By Bruce Humes, published

Just got the following email from a publisher of translated contemporary Arabic literature:

Email content

Pretty impressive: One-click access to video of author speaking (in Arabic with English sub-titles) about the novel; lengthy English-language extract; background info about the author; link to publisher's blog where one can find some authors personally reading their work, etc.

Has any publisher of Chinese literature in translation done something along these lines?

Comments

# 1.   

No! I've been telling everyone who would listen, for like the last decade, that they should shell out for subtitled video interviews of authors. Lots of smiles, lots of nods, not one publisher or government agency has done it.

Those who would actually want this content don't have the resources to produce it. Those who have the resources, don't want it.

Eric Abrahamsen, February 7, 2020, 5:25a.m.

# 2.   

We trialled the approached a while ago (https://www.youtube.com/watch?v=TauJQQOkkWU). your right @Bruce, it is very resource intensive, especially to get it looking professional. It's also tough to get a proper RoI on it if you don't have an platform to push the videos out there and in front of eyeballs.

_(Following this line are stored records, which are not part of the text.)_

Relaxed surfaces of InBrCl2 (Cccm)

Miller indices refer to the conventional cell with roughly a = 7.4 Å, b = 10.4 Å, c = 23.0 Å. A slab's termination, or an adsorbate's site, needn't be the most stable one. Unless it was free, the lattice is the bulk crystal's, which may come from another functional.

A (023) slab (24 Br, 48 Cl and 24 In atoms), relaxed in r2SCAN+rVV10:
96
Lattice="7.4692 0 0 -3.7346 27.8031 0 0 0 29.365" pbc="T T F"
Cl 0.877 24.55 5.971
Cl -2.185 23.1 7.252
Cl 0.435 2.113 7.615
Br -2.466 19.38 7.946
In -0.172 24.473 8.031
Cl 3.846 1.347 8.424
Cl 5.611 8.205 8.96
In -2.032 21.453 9.169
Br -1.848 26.061 9.244
Br 1.826 25.87 9.278
In 1.846 2.718 9.353
Cl 1.631 7.626 9.488
Cl 3.102 14.563 9.635
Cl 0.179 22.559 9.632
Br 3.591 4.564 9.965
In 0.114 27.558 10.346
Cl 3.78 22.847 10.385
Br -0.043 4.329 10.475
In -0.331 8.931 10.558
Cl -0.291 13.874 10.63
Br 1.517 10.679 11.228
Cl 1.951 1.221 11.324
Cl 5.635 1.177 11.448
In 1.778 5.997 11.377
In 1.804 15.172 11.458
Cl -1.737 20.248 11.461
Br 5.351 10.692 11.576
Cl 2.06 20.033 11.566
Br 0.111 17.033 12.152
Cl 3.638 7.373 12.436
Cl -0.083 7.418 12.499
In -0.228 12.261 12.537
Br 3.76 16.757 12.496
Cl 0.067 26.267 12.541
In 3.875 21.503 12.574
Cl 3.749 26.184 12.715
Cl 1.788 13.63 13.399
Cl 1.933 4.612 13.509
In 1.992 18.426 13.518
In 1.896 27.676 13.616
Cl 5.543 4.573 13.724
Br 1.972 23.033 13.652
Br -1.793 23.135 13.656
Cl 5.597 13.744 13.776
Cl 3.832 19.885 14.519
Br -0.01 1.531 14.626
In 3.692 6.062 14.615
Cl 0.138 19.774 14.641
Br 3.744 1.39 14.739
Cl -0.138 10.95 14.724
Cl 3.637 10.839 14.846
In 3.777 24.663 14.75
Cl 1.872 16.98 15.589
Cl 1.926 26.151 15.641
In 5.574 3.048 15.749
Br 1.793 7.589 15.709
Br 5.497 7.691 15.713
In 5.477 12.298 15.847
Cl -1.933 26.113 15.856
Cl -1.788 17.094 15.966
Cl 3.72 4.54 16.65
Cl -0.067 4.457 16.824
In 3.595 9.221 16.791
In 0.228 18.463 16.828
Br 3.71 13.967 16.869
Cl 0.083 23.306 16.866
Cl 3.831 23.351 16.929
Br -0.111 13.691 17.213
Cl 5.409 10.691 17.799
Br 2.118 20.032 17.789
Cl 5.569 1.744 17.917
Cl 1.737 10.476 17.904
In -1.804 15.552 17.907
Cl 1.783 1.7 18.041
In -1.778 24.727 17.988
Br -1.517 20.046 18.137
Cl 0.291 16.85 18.735
In 0.331 21.794 18.807
Br 0.043 26.396 18.89
In -0.114 3.166 19.019
Cl 3.689 7.877 18.98
Br 3.878 26.16 19.4
Cl -0.179 8.166 19.733
Cl 4.367 16.162 19.73
Cl -1.631 23.099 19.877
In 1.888 0.203 20.012
Br 1.848 4.664 20.121
Br 5.643 4.854 20.087
In 2.032 9.272 20.196
Cl 1.858 22.519 20.405
Cl -0.112 1.574 20.941
In 0.172 6.251 21.334
Br 2.466 11.344 21.419
Cl 3.3 0.808 21.75
Cl 2.185 7.624 22.113
Cl 6.592 6.175 23.394

A (010) slab (24 Br, 48 Cl and 24 In atoms), relaxed in r2SCAN+rVV10 with the first 32 atoms held:
96
Lattice="7.4692 0 0 0 23.0078 0 0 0 27.5257" pbc="T T F"
Br 3.72 0 12.373
Cl 0.03 3.682 12.412
Cl 7.44 7.822 12.412
Br 3.749 11.504 12.373
Cl 7.44 15.186 12.412
Cl 0.03 19.326 12.412
In 1.867 1.919 12.48
Cl 3.705 3.682 12.548
Cl 3.764 7.822 12.548
In 5.602 9.585 12.48
In 5.602 13.423 12.48
Cl 3.764 15.186 12.548
Cl 3.705 19.326 12.548
In 1.867 21.089 12.48
Br 0.014 0 12.587
Br 7.455 11.504 12.587
Cl 1.914 2.062 15.011
Cl 5.555 9.442 15.011
Cl 5.555 13.566 15.011
Cl 1.914 20.946 15.011
In 3.735 3.835 15.082
Br 1.878 5.752 15.082
Br 5.591 5.752 15.082
In 3.735 7.669 15.082
In 3.735 15.339 15.082
Br 1.878 17.256 15.082
Br 5.591 17.256 15.082
In 3.735 19.173 15.082
Cl 5.555 2.062 15.153
Cl 1.914 9.442 15.153
Cl 1.914 13.566 15.153
Cl 5.555 20.946 15.153
Cl 3.967 3.482 6.407
Cl 3.503 8.022 6.407
Cl 3.503 14.986 6.407
Cl 3.967 19.526 6.407
Br 6.986 0 6.584
Br 0.483 11.504 6.584
In 5.374 1.942 7.429
Cl 7.436 3.502 7.373
Cl 0.033 8.002 7.373
In 2.095 9.562 7.429
In 2.095 13.446 7.429
Cl 0.033 15.006 7.373
Cl 7.436 19.505 7.373
In 5.374 21.066 7.429
Br 3.538 0 7.595
Br 3.931 11.504 7.595
Br 5.616 5.736 9.826
Br 1.853 5.768 9.826
Br 1.853 17.24 9.826
Br 5.616 17.272 9.826
Cl 5.631 2.035 9.892
In 0.011 3.835 9.863
In 7.458 7.669 9.863
Cl 1.838 9.469 9.892
Cl 1.838 13.539 9.892
In 7.458 15.339 9.863
In 0.011 19.173 9.863
Cl 5.631 20.973 9.892
Cl 1.825 2.064 9.961
Cl 5.644 9.44 9.961
Cl 5.644 13.568 9.961
Cl 1.825 20.944 9.961
Br 7.439 0 17.554
Cl 3.773 3.702 17.615
Cl 3.696 7.802 17.615
Br 0.031 11.504 17.554
Cl 3.696 15.206 17.615
Cl 3.773 19.306 17.615
In 5.57 1.899 17.687
Cl 0.013 3.666 17.714
Cl 7.457 7.837 17.714
In 1.9 9.605 17.687
In 1.9 13.403 17.687
Cl 7.457 15.17 17.714
Cl 0.013 19.341 17.714
In 5.57 21.109 17.687
Br 3.701 0 17.75
Br 3.768 11.504 17.75
Cl 5.631 2.031 20.178
In 0.051 3.791 20.184
In 7.418 7.713 20.184
Cl 1.838 9.473 20.178
Cl 1.838 13.535 20.178
In 7.418 15.294 20.184
In 0.051 19.217 20.184
Cl 5.631 20.977 20.178
Br 5.682 5.586 20.53
Br 1.787 5.918 20.53
Br 1.787 17.09 20.53
Br 5.682 17.422 20.53
Cl 1.598 2.378 21.186
Cl 5.871 9.126 21.186
Cl 5.871 13.882 21.186
Cl 1.598 20.63 21.186

A (021) slab (24 Br, 48 Cl and 24 In atoms), relaxed in r2SCAN+rVV10 with the first 44 atoms held:
96
Lattice="7.4692 0 0 -3.7346 23.5888 0 0 0 30.0576" pbc="T T F"
Cl 0.03 15.371 11.464
Br 1.856 5.61 11.855
Br 5.613 5.61 11.855
Cl 3.764 19.439 12.245
In 0 7.48 12.277
Cl -0.03 19.409 12.377
Cl 1.821 9.225 12.6
Cl 5.648 9.194 12.738
In -1.867 21.143 12.7
Br -0.014 23.039 13.019
Br 3.749 22.991 13.228
In 1.867 1.298 13.547
Cl 1.821 13.247 13.509
Cl -1.821 13.216 13.647
Cl 0.03 3.033 13.869
Cl 3.705 3.003 14.002
In 0 14.961 13.969
Br -1.856 16.831 14.392
Br 1.856 16.831 14.392
Cl -0.03 7.07 14.782
In 0 18.7 14.815
Cl 3.764 7.04 14.915
Cl -1.821 20.446 15.137
In 5.602 8.775 15.238
Cl 1.821 20.415 15.275
Br 3.749 10.67 15.556
Br -0.014 10.623 15.765
Cl 1.914 0.879 16.047
In -1.867 12.518 16.084
Cl 5.555 0.848 16.185
Cl -0.03 14.253 16.407
In 3.735 2.593 16.507
Cl 3.764 14.223 16.539
Br 1.878 4.463 16.93
Br 5.591 4.463 16.93
Cl 0.03 18.291 17.32
In 3.735 6.332 17.352
Cl 3.705 18.261 17.452
Cl 5.555 8.078 17.675
Cl 1.914 8.046 17.813
In 1.867 19.996 17.775
Br 3.72 21.891 18.094
Br 0.014 21.844 18.303
Cl -1.914 12.099 18.584
Cl 0.332 21.021 6.349
Br 7.014 0.801 7.383
Cl 3.791 20.831 7.364
In 1.696 22.286 7.743
Cl -2.028 14.825 7.833
Cl 3.934 4.184 7.98
Br 3.563 0.514 8.343
In 5.365 2.477 8.631
Cl 1.973 14.484 8.624
Cl 3.305 8.82 8.742
Cl -0.056 4.024 8.932
In 3.933 16.093 9.072
Br 2.068 17.972 9.058
Br -1.765 18.114 9.306
In 3.805 19.901 9.712
Cl -0.039 8.222 9.88
Cl 1.877 21.553 10.112
In 1.882 9.911 10.212
Br 0.092 11.819 10.238
Cl -1.919 21.653 10.238
Br 3.738 11.839 10.741
Cl 5.621 1.992 11.046
In 1.892 13.693 11.003
Cl 1.81 1.993 11.117
In 0.002 3.751 11.426
Cl 3.746 15.455 11.452
In 5.589 0.134 18.624
Cl 1.859 12.231 18.74
Cl 0.02 1.853 19.044
Cl 3.783 1.902 18.95
In 3.816 13.869 19.081
Br -1.802 15.702 19.43
Br 2.012 15.753 19.761
Cl -0.037 5.857 19.924
Cl 3.68 5.946 19.869
In 3.823 17.65 19.855
Cl 1.874 19.295 20.186
In 1.824 7.629 20.316
Br 0.002 9.514 20.53
Br 3.658 9.499 21.001
In 1.881 11.411 21.082
Cl 1.925 23.278 21.086
Cl -2.21 18.823 21.25
In 0.071 1.396 21.479
Cl 3.856 13.036 21.451
Cl -2.088 23.401 22.112
Br 5.665 3.041 22.222
Br 1.76 3.417 22.294
In -0.121 5.21 22.314
Cl 0.516 12.457 22.638
Cl 1.742 6.941 22.722
Cl 5.752 6.388 23.529

A (013) slab (32 Br, 64 Cl and 32 In atoms), relaxed in r2SCAN+rVV10 with the first 40 atoms held:
128
Lattice="7.4692 0 0 0 38.7812 0 0 0 26.6875" pbc="T T F"
In 0 6.102 11.8
In 5.602 9.333 11.799
In 1.867 15.798 11.802
In 0 19.03 11.801
In 3.735 25.492 11.8
In 5.602 28.724 11.799
In 1.867 35.189 11.802
In 3.735 38.42 11.801
Cl 5.648 7.211 13.186
Cl 0.03 16.899 13.181
Cl 5.555 26.601 13.186
Cl 3.705 36.29 13.181
Br 1.878 0.776 13.344
Br 5.591 0.776 13.344
Cl 1.821 7.097 13.269
Br 7.455 10.558 13.28
Cl 3.705 16.79 13.261
Br 1.856 20.167 13.344
Br 5.613 20.167 13.344
Cl 1.914 26.488 13.269
Br 3.749 29.948 13.28
Cl 0.03 36.18 13.261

That being said, I haven't given up, we have small projects here and there that we are trying, keep an eye out for some Zhou Daxin content coming out in May ;).

Daniel li (ACA), February 7, 2020, 12:12p.m.

# 3.   

That's great news, Daniel! For the record, I think the people paying for this ought to be the Chinese government (in one form or another), but if you guys can make it work, that's awesome as well. Also cf University of Oklahoma's "book trailer" for Sandalwood Death.

Eric Abrahamsen, February 7, 2020, 4:12p.m.